Why is nitrogen important?
Nitrogen is a basic building block of life. It is present everywhere across the economy and environment, forms a constituent of a wide range of materials and processes, and is especially important as a fertiliser in relation to growing and producing food.
This ubiquity means that the effective and efficient use of nitrogen is an important consideration, with far reaching consequences. Losses of nitrogen into the environment can have harmful effects on, for example, climate change, air quality, water quality and biodiversity. Optimal use of nitrogen inputs to the economy, as well as re-using and recycling any nitrogen in waste products, are key pathways for minimising such losses, whilst also maximising the benefits associated with vital processes such as food production.
What is a Nitrogen Balance Sheet?
A Nitrogen Balance Sheet, sometimes also called a Nitrogen Budget, is a way to understand and keep track of the flows of nitrogen across different parts of the economy and environment, as well as to and from other countries or regions. It then allows these flows to be analysed in a joined-up way. Summary calculations can be made of how efficiently nitrogen is currently being used and national metrics of Nitrogen Use Efficiency (NUE) are some of the key outputs from the new Scottish Nitrogen Balance Sheet (these are set out in section Nitrogen Use Efficiency of this report).

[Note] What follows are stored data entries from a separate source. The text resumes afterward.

Calculated properties

PBE predicts that PZT 50/50 (Pb2ZrTiO6) (space group P4/mmm, no. 123) has a hole effective mass m_h* harmonically averaged over directions of 0.445 m_0.
PBE predicts that In2GaAlO6 (indium gallium aluminum oxide) (space group R3, no. 146) (using the Sc2GaAlO6 cell parameters) has a hole effective mass m_h* harmonically averaged over directions of 1.829 m_0.
r2SCAN gives K3TaO8 (space group I-42m) (-0.75% biaxial strain in the (001) plane) (remark: doubtful: two programs disagree under PBEsol) a hole effective mass m_h* harmonically averaged over directions of 3.825 m_0.
LDA gives InGa2Al2P5 (indium gallium aluminum phosphide) (space group Imm2, no. 44) (-3.6% equibiaxial strain in (010)) a hole effective mass m_h* harmonically averaged over directions of 0.273 m_0, a strain energy per atom of 30.03 meV/atom and an average in-plane normal stress (+ tensile, − compressive) of -6.446 GPa.
PBEsol gives mullite-type Al4Bi2O9 (+2% equibiaxial strain in (001)) a hole effective mass m_h* harmonically averaged over directions of 2.019 m_0, a strain energy per atom of 6.222 meV/atom and an average in-plane normal stress (+ tensile, − compressive) of 4.435 GPa.
mBJ gives ordered Sn0.75Si0.25O2 (space group R-3, no. 148) (+0.8% equibiaxial strain in (0001)) a hole effective mass m_h* harmonically averaged over directions of 2.314 m_0.
RPBE gives alpha-berlinite (aluminum phosphate) (under 20 GPa) a hole effective mass m_h* harmonically averaged over directions of 3.175 m_0.
PBEsol gives BaAl2HfO6 (barium aluminum hafnium oxide) (space group P4/mmm, no. 123) a hole effective mass m_h* harmonically averaged over directions of 1.997 m_0.
r²SCAN+D3(BJ) gives ordered SnS0.25Se1.75 (space group Pm, no. 6) (remark: doubtful) a hole effective mass m_h* harmonically averaged over directions of 0.474 m_0.
PBEsol predicts that ordered MgSe0.8Te0.2 (space group I-4m2, no. 119) has a hole effective mass m_h* harmonically averaged over directions of 0.705 m_0.
PBE+rVV10L gives Li2ZrWO6 (lithium zirconium tungsten oxide) (space group R3, no. 146) a hole effective mass m_h* harmonically averaged over directions of 2.224 m_0.
SCAN gives Ge2BiGaS5 (space group P3m1, no. 156) a hole effective mass m_h* harmonically averaged over directions of 0.394 m_0.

However, it is important to appreciate that the full Scottish Nitrogen Balance Sheet (SNBS) is a far richer and more complex data source than can ever be expressed in any given set of simple summary metrics. The full initial SNBS dataset has been published alongside this report and can provide the basis for a wide range of further analyses and outputs, depending on users’ interests.
Through The Climate Change (Nitrogen Balance Sheet) (Scotland) Regulations 2022, Scotland has committed to establishing a statutory whole-economy Nitrogen Balance Sheet, with regular formal review.
Scotland is, to our knowledge at the time of writing, the only country in the world to have enshrined in law a regularly updated, cross-economy and cross-environment Nitrogen Balance Sheet. Many other countries have carried out occasional research-focussed balance sheets, as evidenced in the European Nitrogen Assessment which includes a UK nitrogen budget. However, these studies differ considerably in the flows and systems included and the methods applied in the calculations, which makes comparisons difficult.
What is the Scottish Nitrogen Balance Sheet used for?
The main statutory purpose of the SNBS is to support progress to Scotland’s national greenhouse gas emissions reduction targets. This is because one form of nitrogen - nitrous oxide (N2O) - is an important greenhouse gas. Identifying opportunities for improving how efficiently nitrogen is used across key parts of the economy will, therefore, help with tackling climate change.
However, the fact that nitrogen - in all of its many forms - is basically everywhere in the economy and environment means that the evidence base provided by the SNBS also has the potential to support a range of wider policy applications. These include the development and monitoring of air quality policies (NOx and ammonia (NH3) being important air quality pollutants) and the identification of further opportunities to promote environmental efficiency in the production of food, natural fibres and more. As noted above, the new SNBS dataset may also assist stakeholders outside of the Scottish Government in generating their own analyses and outputs.